Jesus died and rose to reconcile the world to God. Therein lies the scandalous, prophetic word of the Good News. Prophecy is all about reconciliation, restoration and making things new.

People who assume the mantle of a prophet and then shout aloud about news which diminishes Jesus or diminishes the Church by calling people into self-serving isolation may be all sorts of things, but they are not true Christian prophets. It is safe to be a church which regards itself as just one among many religions. It is safe to be a church made up of exiles in search of purity. It is safe but it is not authentic.

The true prophet calls us all into self-denying, cross-bearing, hurting, following of the Jesus whose fearing sweat in Gethsemane gave way to cruel death and passion and to death, but behold he lives! We cannot be trusted to stress the Incarnation or the Resurrection, or the Ascension until we dare live into the reality of Cross-bearing. We must be prepared to lose our life to save it; to lose the life of the Church to save it and that drama is played out in the world and not apart from it. Golgotha was firmly a physical, worldly place. Jesus died in the company of two sinners.

Lent is the yearly time for living into the stark reality of corporate discipleship. Perhaps much too much has been made of the personal disciplines of Lent. Perhaps it is the Church and our part of the Church we call the Episcopal Church which is called to “give up” its grasping for respectability, cultural acceptability, and upper middle class “virtue”. (Should ashes be placed on our blood red doors?) Our personal Lenten disciplines are for such a purpose.

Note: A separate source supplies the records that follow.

Calculations on an isolated pair of neutral Nb and Os atoms (lowest electronic state found, classical scattering by the repulsive part of the potential, by centre-of-mass energy) with scalar-relativistic MP2 (remark: not checked against measurements; less sure, as one determinant describes the pair poorly; far from CCSD(T), as second order isn't enough) yield a momentum-transfer cross section at 100 eV of 4.65 Å², a momentum-transfer cross section at 300 eV of 3.22 Å², a momentum-transfer cross section at 1000 eV of 1.93 Å² and a momentum-transfer cross section at 3000 eV of 1.08 Å².

With optB88-vdW on rev-vdW-DF2 geometries, we obtain for an ordered monolayer of the thiol C11H24OS (R-SH → RS* + ½ H2, R = 11-hydroxyundecyl) on clean Co(0001) single-crystal surface (areal density 5.44 nm⁻², 2-molecule supercell) (remark: not checked against measurements; uncertain by about 0.2 μB) a coating-induced spin moment change of the ferromagnetic slab of -0.5 μB per molecule.

With transition-state theory on ωB97M-V//r2SCAN+rVV10, we obtain for the reaction O-[C4H12NSi]* + HfCl4 → O-HfCl3* + [C4H12NSi]Cl at a full inhibitor layer of bis(dimethylamino)dimethylsilane (bound by SiMe2(NMe2)2 + H* → SiC4H12N* + C2H7N; 2.1 per nm²) on amorphous SiO2 with 4.1 OH per nm² (1.45 nm² cell, gas at 10 Pa) (remark: not checked against measurements; from a constrained structure, not a true saddle; one patch of a glass that a learned potential made; the slab has a lower form; with estimated vibrations) a decadic logarithm of the rate coefficient in s⁻¹ for reaction out of the adsorbed state at 250 °C of -0.7.

With rev-vdW-DF2, we obtain for *Ti(C2H4)(CH3)Cl2 → *Ti(CH3)Cl2 + *C2H4 on the Al-terminated (110) facet of Al3Ti (remark: this method puts whole depositions too far uphill) a reaction energy E_rxn, non-interacting separate adsorbates of 0.47 eV.

Calculations on Ni substituting for Zr in zirconium oxide (ZrO2) [P42/nmc, No. 137] with r2SCAN with HSE06 band edges (remark: such peaks were too low in GaN; this method missed its lab check on levels) yield an emission maximum assuming radiative electron capture by a center of charge -1 of 2.40 eV.

With DFT-r2SCAN, we obtain for a Zn atom (bonded to 4 O; 3.82 Å from the defect) at interstitial H (charge -1; as H on metal; nearest metals Zn at 1.9 Å, In at 1.9 Å, In at 2.1 Å, In at 3.2 Å and In at 3.3 Å) in a-InGaZnO (In:Ga:Zn = 2:2:1) (remark: such values missed their lab check; a learned potential made the glass; usually not the lowest form at this charge) a zinc-67 quadrupolar coupling C_Q of -6.1 MHz and an asymmetry parameter η of the electric field gradient tensor of 0.53.

Calculations on AlH2(NH2) → AlH2 + NH2 (gas phase) with B2GP-PLYP-D3(BJ)//ωB97X-D3(BJ) (remark: not checked against measurements) yield a bond dissociation energy at 0 K of 4.63 eV.

Calculations on the gas-phase dissociative ionization e⁻ + LuI3 → LuI2 + I⁺ + 2 e⁻ with ωB97M-V//ωB97X-D3(BJ) (remark: not checked against measurements; includes a large, rough spin-orbit shift) yield a thermochemical threshold at 0 K of 14.05 eV.

With DFT (LDA), we obtain for wurtzite Al0.67Sc0.33N with B on 4.17% of the cation sites (stress-free, one quasi-random Al30Sc16B2N48 cell, single domain) (remark: not checked against measurements) a piezoelectric modulus e33 of 3.13 C/m², a piezoelectric modulus e31 of -0.85 C/m², a piezoelectric modulus e15 of -0.24 C/m² and an e31,eff of a substrate-clamped thin film of -3.19 C/m².

Calculations on an H atom (of a hydroxyl; nearest O at 0.981 and 1.95 Å; its O has Ga at 1.88 Å (which has 4 O), Zn at 2.04 Å (4 O)) at interstitial H (charge +1; as a hydroxyl; nearest metals Ga at 2.3 Å, Zn at 2.4 Å, Ga at 2.7 Å, Zn at 2.9 Å and Ga at 3.6 Å) in a-InGaZnO (In:Ga:Zn = 1:1:2) with HSE06 on r2SCAN geometries (remark: such values missed their lab check, which had only other elements; a learned potential made the glass) yield a ²H quadrupolar coupling constant (C_Q) of 0.248 MHz and an asymmetry parameter η of the electric field gradient tensor of 0.13.

With DFT-r2SCAN, we obtain for a Zn atom (bonded to 4 O; 3.72 Å from the defect) at interstitial H (charge -1; as H on metal; nearest metals Zn at 1.6 Å, Zn at 1.7 Å, Zn at 2.7 Å, Zn at 2.8 Å and In at 2.8 Å) in amorphous In-Zn-O with In:Zn = 1:5 (remark: such values missed their lab check; a learned potential made the glass; usually not the lowest form at this charge) a zinc-67 quadrupolar coupling C_Q of 20.9 MHz and an asymmetry parameter η of the electric field gradient tensor of 0.47.

Calculations on Si-O bond breaking by acid hydrolysis (H3O⁺, aqueous) in the Si(CH3)(OH)2-OSiH3 cluster model of a low-dielectric-constant organosilicate (3 additional explicit water molecules, 1 M etchant, associative mechanism) with PBE0-D3(BJ)/SMD//B3LYP-D4 (remark: this method missed its lab check; probably too high, as the hydronium must stay beside the bond) yield a G_rel of the reactant complex (RC) at 25 °C, with the infinitely separated reactants set to zero of 23.6 kJ mol⁻¹, a free energy of TS1 with respect to the isolated reactants at 25 °C (Si–O formation with 2 H transfers) of 87.1 kJ mol⁻¹, a ΔG(INT) vs. separated reactants (adduct, 25 °C) of 87.5 kJ mol⁻¹, a Gibbs free energy of TS2 (Si–O bond cleavage with H transfer) relative to the separated reactants at 25 °C of 86.7 kJ mol⁻¹ and a product-complex free energy at 25 °C, referenced to the free reactants of 36.1 kJ mol⁻¹.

Establishment religion and its opposite, the religion of retreat and abandonment cannot and do not present to the contemporary world the coming, living, dying, rising, ascending Christ who dwells in heaven and in his Body, the Church.Yet only in the fullness of the Gospel is life. Our “hope of glory” as the Church and through the Church as individuals stands on nothing less than Christ and Him crucified, and thus that Jesus is Lord to the glory of God the Father.

One Response

  1. Wow. So much for “a kingdom of priests to serve our God.” Sorry, but I completely disagree with you. The roles of prophet and priest have been given as gifts to various members of the Body of Christ, all operating under the authority of the one Spirit. But I could be wrong, as I believe you are. See Paul for references on how we have many gifts for the building up of the Body (unlike some recent false prophets who have been busy tearing down everything they could get their hands on). I love seeing you write again, so I have something to agree (or disagree!) with! Fun!